**About this exercise**
Using the passage on Alsace-Lorraine below, answer these questions briefly.
1. What percentage of the whole population is Protestant?
2. In which year was the territory transferred in one lump to the new German empire?
3. Which treaty handed the duchy of Lorraine over to Stanislas Leszcynski in 1738?

**Passage**

****************

The people of Alsace and eastern Lorraine are preponderantly German-speaking; those of western Lorraine speak French. French is also much spoken in the towns of Alsace. 76 per cent of the whole population is Catholic, 22 per cent Protestant.

Alsace-Lorraine as a single political division was a creation of the German government in 1871; the two districts have different origins and a different history, indeed each of them is made up of parts with histories still further separate and distinct. All have in common the fact that they form part of a region which since the ninth century has been debated ground between Germany and France. In the sixteenth, seventeenth, and eighteenth centuries the territory which now forms Alsace and Lorraine was acquired bit by bit by France; in 1871 it was transferred in one lump to the new German empire.

In the later Middle Ages Lorraine formed a duchy, within which lay a number of small and in some cases independent feudal states and the city of Metz, a free city of the Holy Roman Empire whose people spoke French. In 1552, on the petition of certain German Protestant princes, Metz was placed under the protection of the king of France, who took possession of the city and the surrounding territory subject to it. In 1613 the bishopric of Metz and its lands were taken over by the French king, the whole being combined with Toul and Verdun into the province of the Three Bishoprics (Trois Evêchés), and the cession was confirmed by the Emperor in the treaty of Westphalia of 1648. Further acquisitions made in the seventeenth century, notably Sierck and Saarlouis, gave France a strategic line of communication through Lorraine to Alsace. The duchy of Lorraine, which had likewise been dependent on the Holy Roman Empire, was declared free by Emperor Charles V and was gradually drawn into the French sphere of influence. Relinquished by its Hapsburg duke in 1736, in 1738 by the treaty of Vienna it was handed over to a Polish duke, Stanislas Leszcynski, on condition that at his death it should pass to his son-in-law, Louis XV of France, by whom it was accordingly acquired in 1766. Certain small enclaves within Lorraine did not pass to France until the Revolution.

****************

**Data to examine**
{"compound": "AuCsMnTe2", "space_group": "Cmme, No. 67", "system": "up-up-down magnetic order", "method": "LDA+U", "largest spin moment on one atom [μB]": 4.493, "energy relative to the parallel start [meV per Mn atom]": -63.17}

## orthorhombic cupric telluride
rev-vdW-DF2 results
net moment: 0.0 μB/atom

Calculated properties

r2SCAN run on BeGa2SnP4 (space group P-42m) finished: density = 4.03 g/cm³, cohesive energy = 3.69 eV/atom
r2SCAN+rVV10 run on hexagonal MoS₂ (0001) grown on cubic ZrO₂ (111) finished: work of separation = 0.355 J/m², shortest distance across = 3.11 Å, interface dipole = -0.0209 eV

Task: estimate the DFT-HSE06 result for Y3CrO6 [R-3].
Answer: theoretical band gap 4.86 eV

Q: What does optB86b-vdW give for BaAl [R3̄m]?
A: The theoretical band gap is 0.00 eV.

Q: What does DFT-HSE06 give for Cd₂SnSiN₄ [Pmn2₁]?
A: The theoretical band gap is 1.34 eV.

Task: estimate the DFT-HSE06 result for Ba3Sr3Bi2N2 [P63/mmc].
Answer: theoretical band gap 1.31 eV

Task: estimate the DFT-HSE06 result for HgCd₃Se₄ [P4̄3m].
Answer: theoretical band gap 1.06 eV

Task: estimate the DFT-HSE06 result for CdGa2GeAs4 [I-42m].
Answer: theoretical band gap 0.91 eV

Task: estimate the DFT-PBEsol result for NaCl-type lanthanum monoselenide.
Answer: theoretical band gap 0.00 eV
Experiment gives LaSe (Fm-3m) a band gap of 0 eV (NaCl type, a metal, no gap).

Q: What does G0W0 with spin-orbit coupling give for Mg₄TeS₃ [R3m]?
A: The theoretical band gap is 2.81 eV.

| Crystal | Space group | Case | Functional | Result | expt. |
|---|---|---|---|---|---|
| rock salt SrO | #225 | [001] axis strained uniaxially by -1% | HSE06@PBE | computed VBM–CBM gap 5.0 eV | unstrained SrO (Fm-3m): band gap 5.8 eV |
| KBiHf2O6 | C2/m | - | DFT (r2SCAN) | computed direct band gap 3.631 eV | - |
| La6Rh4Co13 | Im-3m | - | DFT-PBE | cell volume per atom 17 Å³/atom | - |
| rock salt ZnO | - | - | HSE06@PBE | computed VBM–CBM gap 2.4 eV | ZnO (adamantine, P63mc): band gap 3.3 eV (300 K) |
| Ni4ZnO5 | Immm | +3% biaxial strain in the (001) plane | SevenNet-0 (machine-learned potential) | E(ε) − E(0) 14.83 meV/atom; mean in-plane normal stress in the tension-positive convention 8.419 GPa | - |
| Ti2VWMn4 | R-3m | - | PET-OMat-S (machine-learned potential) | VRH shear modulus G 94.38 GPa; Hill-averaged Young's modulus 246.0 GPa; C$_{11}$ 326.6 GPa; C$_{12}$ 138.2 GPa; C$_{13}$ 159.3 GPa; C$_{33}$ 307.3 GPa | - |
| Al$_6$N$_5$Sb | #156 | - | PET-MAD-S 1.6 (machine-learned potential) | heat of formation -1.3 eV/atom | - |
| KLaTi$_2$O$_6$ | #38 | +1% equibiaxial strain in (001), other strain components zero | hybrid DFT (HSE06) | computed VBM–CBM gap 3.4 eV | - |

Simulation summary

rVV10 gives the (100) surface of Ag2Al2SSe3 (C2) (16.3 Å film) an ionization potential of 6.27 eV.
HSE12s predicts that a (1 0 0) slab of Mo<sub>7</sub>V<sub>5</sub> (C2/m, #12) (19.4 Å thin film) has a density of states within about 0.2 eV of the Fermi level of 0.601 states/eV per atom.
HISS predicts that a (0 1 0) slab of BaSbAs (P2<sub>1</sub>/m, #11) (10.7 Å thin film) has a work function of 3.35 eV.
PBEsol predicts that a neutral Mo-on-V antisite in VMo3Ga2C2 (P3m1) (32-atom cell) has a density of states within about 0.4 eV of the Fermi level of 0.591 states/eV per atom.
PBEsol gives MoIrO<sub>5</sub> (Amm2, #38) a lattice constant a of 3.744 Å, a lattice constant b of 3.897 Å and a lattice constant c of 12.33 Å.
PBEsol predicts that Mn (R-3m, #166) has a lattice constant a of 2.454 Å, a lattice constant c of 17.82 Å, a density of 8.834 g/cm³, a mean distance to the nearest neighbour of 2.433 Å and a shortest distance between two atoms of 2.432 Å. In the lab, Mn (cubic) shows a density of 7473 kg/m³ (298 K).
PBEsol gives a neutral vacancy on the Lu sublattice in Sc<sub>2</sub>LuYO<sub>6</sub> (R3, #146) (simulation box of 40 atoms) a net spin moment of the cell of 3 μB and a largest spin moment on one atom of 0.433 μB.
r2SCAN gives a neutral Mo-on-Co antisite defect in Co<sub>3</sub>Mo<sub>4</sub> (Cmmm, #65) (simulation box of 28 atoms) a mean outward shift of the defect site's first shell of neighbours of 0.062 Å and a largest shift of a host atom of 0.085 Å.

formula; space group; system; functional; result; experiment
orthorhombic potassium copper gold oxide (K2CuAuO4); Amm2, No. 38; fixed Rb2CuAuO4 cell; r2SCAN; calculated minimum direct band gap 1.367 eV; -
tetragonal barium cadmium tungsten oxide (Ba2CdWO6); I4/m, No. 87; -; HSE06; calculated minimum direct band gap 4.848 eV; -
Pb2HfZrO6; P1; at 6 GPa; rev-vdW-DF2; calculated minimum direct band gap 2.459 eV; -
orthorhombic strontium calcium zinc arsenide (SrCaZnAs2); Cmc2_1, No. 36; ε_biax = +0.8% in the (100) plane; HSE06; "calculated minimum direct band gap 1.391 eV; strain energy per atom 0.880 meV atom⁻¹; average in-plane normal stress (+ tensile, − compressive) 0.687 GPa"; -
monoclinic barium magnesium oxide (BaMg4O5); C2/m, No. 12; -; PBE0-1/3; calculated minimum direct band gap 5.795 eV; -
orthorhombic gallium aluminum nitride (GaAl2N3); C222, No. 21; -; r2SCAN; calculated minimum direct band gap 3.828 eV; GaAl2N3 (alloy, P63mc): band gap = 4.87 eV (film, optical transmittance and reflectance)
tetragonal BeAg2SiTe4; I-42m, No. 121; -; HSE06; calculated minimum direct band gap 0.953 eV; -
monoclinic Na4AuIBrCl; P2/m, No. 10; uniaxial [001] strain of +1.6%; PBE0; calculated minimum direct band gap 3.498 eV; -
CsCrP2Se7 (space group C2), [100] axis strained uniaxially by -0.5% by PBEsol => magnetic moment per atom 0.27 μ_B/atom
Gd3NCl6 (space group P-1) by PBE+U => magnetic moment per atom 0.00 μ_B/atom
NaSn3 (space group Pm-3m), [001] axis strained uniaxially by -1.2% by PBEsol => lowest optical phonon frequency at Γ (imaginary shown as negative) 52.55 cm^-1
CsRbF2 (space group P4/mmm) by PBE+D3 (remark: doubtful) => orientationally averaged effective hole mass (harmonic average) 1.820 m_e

****************

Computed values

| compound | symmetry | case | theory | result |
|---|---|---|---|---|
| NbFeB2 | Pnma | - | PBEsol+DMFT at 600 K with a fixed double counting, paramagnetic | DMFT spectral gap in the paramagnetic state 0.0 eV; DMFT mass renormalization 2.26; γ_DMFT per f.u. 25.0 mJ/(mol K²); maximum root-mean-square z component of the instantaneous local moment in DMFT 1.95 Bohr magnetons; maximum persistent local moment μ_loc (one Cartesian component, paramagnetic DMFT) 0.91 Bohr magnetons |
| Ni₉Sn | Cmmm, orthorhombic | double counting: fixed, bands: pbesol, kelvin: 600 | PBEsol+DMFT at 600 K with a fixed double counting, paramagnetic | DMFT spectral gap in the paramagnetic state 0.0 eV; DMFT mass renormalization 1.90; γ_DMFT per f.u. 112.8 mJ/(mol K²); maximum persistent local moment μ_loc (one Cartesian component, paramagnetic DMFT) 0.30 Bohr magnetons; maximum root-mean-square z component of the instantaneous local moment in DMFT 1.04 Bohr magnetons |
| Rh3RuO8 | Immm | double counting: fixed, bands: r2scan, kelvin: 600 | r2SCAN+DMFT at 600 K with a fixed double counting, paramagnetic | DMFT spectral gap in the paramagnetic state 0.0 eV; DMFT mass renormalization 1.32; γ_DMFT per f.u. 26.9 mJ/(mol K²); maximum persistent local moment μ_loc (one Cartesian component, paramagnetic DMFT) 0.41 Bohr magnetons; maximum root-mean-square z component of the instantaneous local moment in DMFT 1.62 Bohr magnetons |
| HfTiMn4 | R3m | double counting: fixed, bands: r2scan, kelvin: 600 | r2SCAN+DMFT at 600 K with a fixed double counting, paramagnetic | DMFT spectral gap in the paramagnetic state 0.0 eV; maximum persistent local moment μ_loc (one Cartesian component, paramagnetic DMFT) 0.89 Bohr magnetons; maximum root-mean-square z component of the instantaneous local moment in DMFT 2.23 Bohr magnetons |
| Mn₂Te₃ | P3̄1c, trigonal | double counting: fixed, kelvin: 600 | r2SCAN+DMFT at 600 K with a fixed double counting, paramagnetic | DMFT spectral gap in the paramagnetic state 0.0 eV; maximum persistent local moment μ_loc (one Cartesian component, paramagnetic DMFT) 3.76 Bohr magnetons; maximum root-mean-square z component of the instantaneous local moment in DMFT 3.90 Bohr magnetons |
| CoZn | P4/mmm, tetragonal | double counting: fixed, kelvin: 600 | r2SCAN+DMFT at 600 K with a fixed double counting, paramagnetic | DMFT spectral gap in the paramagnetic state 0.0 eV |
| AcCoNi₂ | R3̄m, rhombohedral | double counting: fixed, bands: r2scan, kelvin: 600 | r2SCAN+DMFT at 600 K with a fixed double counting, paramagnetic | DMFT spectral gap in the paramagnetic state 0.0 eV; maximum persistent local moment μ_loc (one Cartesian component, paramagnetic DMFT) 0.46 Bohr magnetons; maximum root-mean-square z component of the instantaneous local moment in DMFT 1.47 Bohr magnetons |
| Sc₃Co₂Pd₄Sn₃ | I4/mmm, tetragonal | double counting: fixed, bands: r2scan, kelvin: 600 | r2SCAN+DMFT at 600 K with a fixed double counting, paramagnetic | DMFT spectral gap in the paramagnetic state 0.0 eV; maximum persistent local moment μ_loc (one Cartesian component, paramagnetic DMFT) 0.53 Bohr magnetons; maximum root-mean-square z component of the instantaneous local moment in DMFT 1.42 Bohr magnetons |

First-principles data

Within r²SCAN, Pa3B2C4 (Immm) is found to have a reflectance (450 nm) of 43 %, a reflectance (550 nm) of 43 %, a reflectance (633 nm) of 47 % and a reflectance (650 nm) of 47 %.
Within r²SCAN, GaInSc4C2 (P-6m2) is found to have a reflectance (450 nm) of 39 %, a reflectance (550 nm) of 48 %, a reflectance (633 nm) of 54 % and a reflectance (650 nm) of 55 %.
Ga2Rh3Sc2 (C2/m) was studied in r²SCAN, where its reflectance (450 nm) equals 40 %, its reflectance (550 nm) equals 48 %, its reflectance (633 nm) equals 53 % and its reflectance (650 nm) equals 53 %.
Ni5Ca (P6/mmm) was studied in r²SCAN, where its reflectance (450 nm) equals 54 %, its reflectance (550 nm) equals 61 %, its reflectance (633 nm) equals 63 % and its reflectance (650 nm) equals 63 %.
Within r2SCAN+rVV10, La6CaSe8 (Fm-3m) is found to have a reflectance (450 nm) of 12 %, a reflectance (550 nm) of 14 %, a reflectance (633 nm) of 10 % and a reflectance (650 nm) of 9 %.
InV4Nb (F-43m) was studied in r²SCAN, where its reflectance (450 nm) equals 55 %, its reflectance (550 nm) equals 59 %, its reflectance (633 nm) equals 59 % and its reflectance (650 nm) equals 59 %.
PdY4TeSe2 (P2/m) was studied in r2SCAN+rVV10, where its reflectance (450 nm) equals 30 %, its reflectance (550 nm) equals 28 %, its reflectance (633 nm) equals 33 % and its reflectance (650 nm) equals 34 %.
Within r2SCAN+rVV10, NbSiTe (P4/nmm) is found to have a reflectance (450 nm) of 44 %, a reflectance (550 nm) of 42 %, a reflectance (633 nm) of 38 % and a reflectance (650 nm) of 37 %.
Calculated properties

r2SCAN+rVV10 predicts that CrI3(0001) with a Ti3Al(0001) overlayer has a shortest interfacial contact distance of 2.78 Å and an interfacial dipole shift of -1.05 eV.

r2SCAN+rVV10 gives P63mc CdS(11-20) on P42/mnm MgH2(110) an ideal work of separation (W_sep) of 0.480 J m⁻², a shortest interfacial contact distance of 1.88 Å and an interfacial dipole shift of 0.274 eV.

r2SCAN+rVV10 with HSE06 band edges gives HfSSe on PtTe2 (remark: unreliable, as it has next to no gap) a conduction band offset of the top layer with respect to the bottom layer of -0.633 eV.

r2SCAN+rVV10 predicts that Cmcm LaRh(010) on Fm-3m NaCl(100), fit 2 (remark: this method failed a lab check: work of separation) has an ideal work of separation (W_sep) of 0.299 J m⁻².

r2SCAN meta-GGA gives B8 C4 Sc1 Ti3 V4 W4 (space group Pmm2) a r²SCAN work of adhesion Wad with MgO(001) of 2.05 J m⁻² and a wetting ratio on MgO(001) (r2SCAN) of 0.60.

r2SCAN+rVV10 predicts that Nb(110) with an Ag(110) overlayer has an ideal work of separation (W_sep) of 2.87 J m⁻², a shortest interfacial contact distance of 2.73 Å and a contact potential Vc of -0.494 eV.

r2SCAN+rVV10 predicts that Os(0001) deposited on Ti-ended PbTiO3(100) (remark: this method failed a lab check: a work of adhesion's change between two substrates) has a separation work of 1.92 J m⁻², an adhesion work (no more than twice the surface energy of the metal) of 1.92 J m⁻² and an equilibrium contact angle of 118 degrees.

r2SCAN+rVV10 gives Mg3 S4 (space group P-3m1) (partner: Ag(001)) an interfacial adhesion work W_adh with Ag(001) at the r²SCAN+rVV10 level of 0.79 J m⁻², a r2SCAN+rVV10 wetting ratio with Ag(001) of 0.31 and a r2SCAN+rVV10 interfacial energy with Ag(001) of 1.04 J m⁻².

****************

**Solved exercise**
1. 22 per cent.
2. 1871.
3. The treaty of Vienna.